Fintech facts: What is fintech?
Technology as a whole is a rapidly growing industry, and the fintech industry has seen innovations related to peer-to-peer lending, real estate, wealth management, personal finance, financial services and more. Fintech companies dedicated to these sectors are popping up more and more.
Still, more people than not are unfamiliar with fintech and fintech solutions. By Investopedia’s definition, fintech relates to the ways in which people transact business. Thanks to the evolution of the internet, the term has changed to include any form of advancement in the sector, including retail banking, investing and cryptocurrencies such as bitcoin, which is backed by blockchain technology.

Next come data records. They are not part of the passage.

First-principles data

Formula	System	Functional	Remark	Result
the product complex of the gas-phase ligand exchange TaF5 + Al(C2H5)3 → Ta(C2H5)F4 + Al(C2H5)2F	singlet	r2SCAN-D4//ωB97X-D3(BJ)	not checked against measurements	enthalpy change from the free reactants at 298 K -172.3 kJ/mol
electron-impact ion-pair formation from gas-phase Sn(CF3) giving Sn⁺ + CF3⁻	-	B2GP-PLYP-D3(BJ)//ωB97X-D3(BJ)	not checked against measurements	minimum energy thermochemically required for the reaction at 0 K 7.67 eV
gaseous S(OH)2	name: dihydroxosulfur	B2GP-PLYP-D3(BJ)//ωB97X-D3(BJ)	not checked against measurements; the ion is at best metastable	adiabatic electron affinity (EA_a) 0.11 eV; negative-ion vertical detachment energy 2.41 eV
gaseous Mo(PF3)5	name: pentakis(trifluorophosphine)molybdenum	ωB97X-D3(BJ)	-	smallest molybdenum–phosphorus internuclear separation (central atom to ligand) 2.215 angstrom; max. central atom-ligand distance d(Mo-P) 2.330 angstrom; P-Mo-P bond angle (min.) 88 degrees; maximum P-Mo-P angle 179 degrees
gaseous GeO⁻	doublet, anion of: germanium monoxide	ωB97X-D3(BJ)	-	Hirshfeld partial charge on germanium -0.41 e; Hirshfeld partial charge on oxygen -0.59 e; Hirshfeld atomic spin population of germanium 0.84; Hirshfeld atomic spin population of oxygen 0.16
OH-terminated m-HfO2(-111) (terminal OH: 2.3 nm⁻², bridging OH: 2.3 nm⁻²)	C atom (in C6H18HfN3; bonded to 3 H and N; one of 6 alike) of reacted Hf(NMe2)4 (split into C6H18HfN3 (on Hf and O) and C2H7N (with H from the slab, with no bond to the surface)), coverage 0.76 per nm²	r2SCAN ΔSCF on r2SCAN+rVV10 geometries	not checked against measurements; other products may be lower	C 1s core-level shift with respect to C bound to 3 H and N in gas-phase Hf(NMe2)4 -0.22 eV; initial-state C 1s binding energy shift (vs. C bound to 3 H and N in gaseous TDMAH) 0.63 eV; part of the C 1s core-level shift arising from screening of the core hole, referenced to C bonded to 3 H and N in tetrakis(dimethylamino)hafnium vapor -0.85 eV
amorphous BN with sp² bonding	reaction B-N + H2 → B-H + H-N of one molecule with one B-N bond, at one 1.45 Å bond picked as typical, with the attacked B bonded to 3 N, and the leaving N to 3 B at angles of 116° and 130° to the bond	r2SCAN+rVV10	not checked against measurements; the glass is a bond-switching model	pre-reactive complex energy relative to the separated reactants (free molecule and empty glass) 1.27 eV
tetragonal polymorph of ZrO2 (P42/nmc) with 3.12% of its cation sites taken by Zn and 3.12% by Mo	stress-free, one quasi-random Zr30ZnMoO64 cell	r2SCAN+rVV10	-	Born effective charge Z* of Zn (average) 2.53 e; Born effective charge Z* of Zr (average) 5.45 e; Born effective charge Z* of Mo (average) 5.92 e; Born effective charge Z* of O (average) -2.69 e
gas-phase dissociation ZnPh2⁻ → ZnPh + Ph⁻	-	ωB97M-V//ωB97X-D3(BJ)	not checked against measurements; the ion is at best metastable	dissociation energy (T = 0 K) 2.42 eV
bare amorphous InGaZnO4	surface O atom (bonded to 2 Ga, and to Al of the adsorbate; 0.4 Å below the adsorbate-free surface's top heavy atom) beside intact adsorbed AlMe2(OiPr), coverage 0.86 per nm²	HSE06 ΔSCF on r2SCAN+rVV10 geometries	its lab check passed, but had no case like this; one small patch, and a learned potential made the glass	binding energy E_b of the oxygen 1s level with respect to the vacuum level of the surface without adsorbates (calibrated to one measured line) 537.20 eV; O 1s BE shift from the substrate signal 1.16 eV
non-crystalline TiO2 with 4.1 surface OH groups per square nanometer	reaction O-H* + HfCl4 → O-HfCl3* + HCl, 1.46 nm² cell, gas at 10 Pa	transition-state theory on r2SCAN+rVV10	this method missed its lab check on sticking probabilities; one patch of a glass that a learned potential made; with estimated vibrations	log₁₀ of the net reaction rate per surface site (s⁻¹) at 150 °C, side reactions ignored 4.1; log₁₀ of the net reaction rate per surface site (s⁻¹) at 250 °C, side reactions ignored 4.1; log₁₀ of the net reaction rate per surface site (s⁻¹) at 350 °C, side reactions ignored 4.1; log₁₀ of the net reaction rate per surface site (s⁻¹) at 450 °C, side reactions ignored 4.0
Cl atom adsorbed on the surface of a freestanding 1T-PtSe2 monolayer	-	HSE06 hybrid DFT	such sites, shapes and spins missed their lab check	vertical height of Cl above the outermost atomic layer of the monolayer, charge state 0 2.09 angstrom; q_Bader(Cl), charge state 0 -0.40 e; M_tot (spin only, q = -1) 0.0 μ_B; separation between the Cl atom and its closest neighbour, Se, for q = -1 2.96 angstrom; vertical height of Cl above the outermost atomic layer of the monolayer, charge state -1 2.05 angstrom; q_Bader(Cl), charge state -1 -0.64 e
Mo vacancy in a stack of amorphous Al2O3 between Mo(110) electrodes	4.4 Å inside the electrode from interface 1, at a site bonded to 14 Mo, 8.9×10¹³ per cm²	r2SCAN meta-GGA	one site in one model	d_min(Mo–Mo) across the vacancy 2.63 angstrom
Al2O3 glass	reaction Al-O + CH3OH → Al-OCH3 + H-O of one molecule with one Al-O bond, at one 2.08 Å bond picked for a low transition state, with the attacked Al bonded to 5 O, and the leaving O to 3 Al at angles of 88° and 125° to the bond, in the product	r2SCAN+rVV10	a learned potential made the glass; other bonds change too; the attacked bond doesn't fully break	distance of the departing oxygen atom from the attacked aluminum atom 2.40 angstrom; internuclear distance r between the attacked aluminum and the oxygen of the attacking molecule 1.90 angstrom; interatomic distance between the reacting molecule's O and the migrating H 3.45 angstrom; internuclear distance r from the migrating H to the leaving-group O 0.98 angstrom
vacant Ca site on the Ca-terminated (010) facet of CaSi (structure type CrB)	ideal cut, lowest-energy termination	RPBE + transition-state theory with r2SCAN vibrations	the same calculation in r2SCAN missed its lab check on pure metals' adatoms; uses lower magnetic states in which it wasn't relaxed	log10 D_defect (cm²/s) at 300 °C, ⊥ [001] -14.8; log10 of the surface diffusion coefficient for mass transport times layer thickness, δD_s in cm³/s, at 100 °C across [001] for the stoichiometric crystal -39.2; log10 of the surface diffusion coefficient for mass transport times layer thickness, δD_s in cm³/s, at 300 °C across [001] for the stoichiometric crystal -28.7; log10 of the surface diffusion coefficient for mass transport times layer thickness, δD_s in cm³/s, at 400 °C across [001] for the stoichiometric crystal -25.8
perovskite BaTiO3:Sn (1 Sn_Ti per 8 f.u.)	stress-free, space group R3m	r2SCAN+rVV10	not checked against measurements	relative contribution of O orbitals to the VB edge 0.99; Ti weight at the conduction band minimum (CBM) 0.88; O weight at the conduction band minimum (CBM) 0.10
2H-MoSe2 (P63/mmc) substitutionally doped with niobium to 5.0×10²⁰ cm⁻³ (3.12% of the molybdenum sites)	bulk layered crystal, periodic array of neutral dopants, at the undoped r2SCAN+rVV10 lattice, no spin-orbit coupling	LAK on r2SCAN+rVV10 geometries	the same calculation in HSE06 missed its lab check	computed Δ(E_C − E_V) on doping for the host-like band edges -0.031 eV
bare AlN(10-10)	C atom (in C3H9Si; bonded to 3 H and Si, and to Al of the surface) of reacted SiMe4 (split into C3H9Si (on Al and N) and CH3 (on Al)), coverage 1.08 per nm²	r2SCAN on r2SCAN+rVV10 geometries	other products may be lower	C Bader charge (ground state) -0.89 e; final-state Bader charge of C, including the core-hole charge -1.50 e; change in adsorbate Bader electron population from the ground state to the core-hole state (overestimates electron transfer) 0.16
amorphous oxide with a metal composition of In:Ga:Zn = 2:1:2	O atom (bonded to 2 In and 2 Zn; 3.04 Å from the defect) at an O vacancy (charge +2; the missing O was bonded to 2 In and 1 Zn; nearest metals In at 2.3 Å, In at 2.4 Å, Zn at 2.8 Å, In at 2.8 Å and In at 3.1 Å)	HSE06 on r2SCAN geometries	such values missed their lab check; a learned potential made the glass	¹⁷O quadrupolar coupling constant C_Q 1.28 MHz
gaseous SiF2(OH)⁺	singlet, cation of: difluoro(hydroxo)silicon	ωB97X-D3(BJ)	-	distance from the silicon centre to a ligand fluorine atom 1.528 angstrom; Si–O separation 1.547 angstrom; F-Si-F bond angle 117 degrees; min ∠F-Si-O 118 degrees; θ_max(F–Si–O) 124 degrees
Co atom at a Σ9 [1-10] asymmetric tilt boundary with (111)/(-1-15) boundary planes in fcc Cu	substituting for Cu 3.6 Å from the boundary plane, one solute atom per 1.00 nm²	r2SCAN meta-GGA	this method missed its lab check	solute binding energy relative to a substitutional site in bulk Cu, negative if bound 0.01 eV
the gas-phase ion-pair formation e⁻ + NiF3 → NiF2⁺ + F⁻ + e⁻	-	CCSD(T)//ωB97X-D3(BJ)	not checked against measurements	minimum energy thermochemically required for the reaction at 0 K 10.69 eV
gas-phase dissociation MoCp(CO)2(NO) → MoCp(CO)(NO) + CO	-	B2GP-PLYP-D3(BJ)//ωB97X-D3(BJ)	not checked against measurements	bond cleavage energy at 0 K 2.32 eV
gas-phase reaction InMe2(CH2Ph) → InMe2 + CH2Ph	-	r2SCAN-D4//PBE0-D3(BJ)	not checked against measurements	bond dissociation enthalpy (BDE) at 298 K 190.7 kJ/mol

Putting it simply, the fintech market has grown so much that it has completely changed how people use physical money. While online banking has been around for quite some time, digital-only banks are also making a name for themselves, and payment and mobile banking apps have surged to the forefront. Fintech trends continue to shape consumer behavior within the financial services industry.
For example, a whitepaper by Infosys (NYSE:INFY) reveals that 64 percent of people prefer to transact via digital-only banks. The firm says that these digital-only banks are the “next wave” in global banking.
Established in 1998, PayPal (NASDAQ:PYPL) was one of the first digital payment and money transfer systems. The number of ecommerce payment systems has, of course, expanded since then to include hundreds of companies, such as Square (NYSE:SQ), Payline Data, BitPay and Venmo.
In terms of digital-only banks, some examples include popular Canadian players such as Tangerine, a subsidiary of Scotiabank (TSX:BNS), and Simplii, a subsidiary of CIBC (TSX:CM). In the US, there are Ally (NYSE:ALLY) and Finn, a subsidiary of Chase (NYSE:JPM). In Asia, the Hong Kong Monetary Authority granted eight digital banking licenses in May 2019 to companies including Tencent Holdings (HKEX:0700) and Alibaba (NYSE:BABA,OTC Pink:BABAF).
For its part, Australia is experiencing a rise in neobanks, also known as smart banks. They operate exclusively online and aren’t associated with any of the country’s major banks. The first neobank to list on the Australian Securities Exchange was Douugh (ASX:DOU), which launched in October 2020 and is teaming up with payments company Humm Group (ASX:HUM).
Fintech facts: The future of fintech
In 2020, US$44 billion was invested in financial technology, 19 percent higher than 2019, as per Finextra. The US accounted for half of that investment, up nearly a third from the previous year.
Most recently, in a preview for the first quarter of 2021, CB Insights said that global fintech funding had so far topped US$13.4 billion, the highest quarterly total since 2018’s second quarter. The majority of this funding was spread throughout North America, Europe and Asia.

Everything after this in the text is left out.